### TASKS TO COMPLETE:
#1 List the three things that, according to the last sentence of the text on time and anxiety, are to be done with anxiety so that contented existence is possible.
#2 What fills the gap between our expectations and our realities, according to the text on time and anxiety?

### EXCERPT TO READ:
=== Section Start ===
We battle our fears for the facts of our anxiety in a dream nested in the hope of a vision we've been given, where time is both mediator and antagonist of reality.

Time, as we live it, is best a balance, and at worst, an enemy of our logicality, given the impossible dimensions of our expectations as they clash with our realities. Proof of this is how much past and future dominate our present.

Because of time, the mind roves, and in that roving there is, at times, no peace.

We want our time in certain aspects of it hurried on, yet when we reach the end of our lives we have regrets. With time, there's no win. God cannot satisfy us.

The gap between our expectations and our realities is filled with anxiety. If we're able to close that gap by refitting our expectations, our realities are emended with acceptance, and we suffer less anxiety.

Time interacts within the bounds of our expectations and realities, bringing anxiety into being, because time, together with our perception, makes us aware of more than we would prefer to experience. Too much information.

Time brings our expectations to life in the gap between our hopes and reality. Often, when our expectations are unrealistic, we face realities that are easiest avoided, and painful when we cannot evade them.

So how do we reconcile time in collusion with our hopes, spoken from our depths into our everyday lives through our expectations, and our perception of reality?

Time we must accept, and reality, too, if we're to reconcile anxiety for peace.

Our expectations are something we can become more aware of. Then we can drill deeper and explore our depth-founded hopes, and become curious about why they were put there.

Our hopes were put there long ago, and some of them we were born with. They prove we're not simply human doings, but beings with an eternal purpose in what we may perceive to be a transient life.

If we're able to accept the presence of garden variety anxiety, we can also accept that time is incomprehensively wondrous, if we can overcome through acceptance our fear that we cannot control time. Anxiety is a product of our difficulty understanding time.

The more we accept a mystery, the more we may simply marvel at it, which leads to peace.

We have about enough purpose in us for the single moment, and anxiety is productive in that it propels us into our present purpose.

Reality is the context of life, and anxiety, as a catalyst for purpose, is to be understood, accepted, and overcome, so contented existence is possible.
=== Section End ===
### RECORDED INFORMATION:
=== Section Start ===
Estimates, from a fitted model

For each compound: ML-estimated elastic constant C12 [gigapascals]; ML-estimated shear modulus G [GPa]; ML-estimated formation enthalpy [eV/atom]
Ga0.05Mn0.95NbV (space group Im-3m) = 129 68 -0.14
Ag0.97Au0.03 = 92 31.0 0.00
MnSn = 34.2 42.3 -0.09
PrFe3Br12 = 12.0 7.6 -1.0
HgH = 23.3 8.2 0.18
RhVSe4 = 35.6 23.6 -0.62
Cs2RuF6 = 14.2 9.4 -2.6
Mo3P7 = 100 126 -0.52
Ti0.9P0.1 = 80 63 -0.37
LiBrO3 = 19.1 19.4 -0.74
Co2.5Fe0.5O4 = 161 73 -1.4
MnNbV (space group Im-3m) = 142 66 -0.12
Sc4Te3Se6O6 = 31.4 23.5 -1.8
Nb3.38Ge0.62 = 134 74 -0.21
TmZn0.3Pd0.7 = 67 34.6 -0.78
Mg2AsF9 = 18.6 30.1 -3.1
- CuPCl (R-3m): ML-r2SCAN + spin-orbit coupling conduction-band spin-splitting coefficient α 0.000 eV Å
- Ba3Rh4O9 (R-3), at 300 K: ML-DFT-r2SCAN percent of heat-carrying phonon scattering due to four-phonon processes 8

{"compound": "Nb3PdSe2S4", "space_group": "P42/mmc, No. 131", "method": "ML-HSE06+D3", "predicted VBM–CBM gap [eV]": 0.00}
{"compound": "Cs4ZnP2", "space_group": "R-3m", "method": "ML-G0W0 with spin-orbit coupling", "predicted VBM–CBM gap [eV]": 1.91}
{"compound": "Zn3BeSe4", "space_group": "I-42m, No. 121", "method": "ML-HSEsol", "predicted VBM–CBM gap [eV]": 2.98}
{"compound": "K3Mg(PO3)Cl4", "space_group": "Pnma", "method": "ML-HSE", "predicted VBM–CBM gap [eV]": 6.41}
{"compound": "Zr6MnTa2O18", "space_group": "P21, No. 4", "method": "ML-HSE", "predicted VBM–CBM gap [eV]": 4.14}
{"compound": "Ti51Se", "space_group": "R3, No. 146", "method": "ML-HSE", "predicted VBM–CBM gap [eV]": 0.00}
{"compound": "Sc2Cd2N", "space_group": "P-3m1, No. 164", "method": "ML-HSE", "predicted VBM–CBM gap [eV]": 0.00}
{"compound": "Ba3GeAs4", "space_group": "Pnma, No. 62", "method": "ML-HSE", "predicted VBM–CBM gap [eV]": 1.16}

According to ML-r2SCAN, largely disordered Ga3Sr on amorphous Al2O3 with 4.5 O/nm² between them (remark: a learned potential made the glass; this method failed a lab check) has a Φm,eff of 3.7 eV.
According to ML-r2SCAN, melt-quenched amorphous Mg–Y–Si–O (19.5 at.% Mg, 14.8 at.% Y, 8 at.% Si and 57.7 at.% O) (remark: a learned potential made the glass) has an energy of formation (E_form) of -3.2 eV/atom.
=== Section End ===
### RESPONSES FOR EACH TASK:
#1 Anxiety is to be understood, accepted, and overcome.

#2 The gap is filled with anxiety.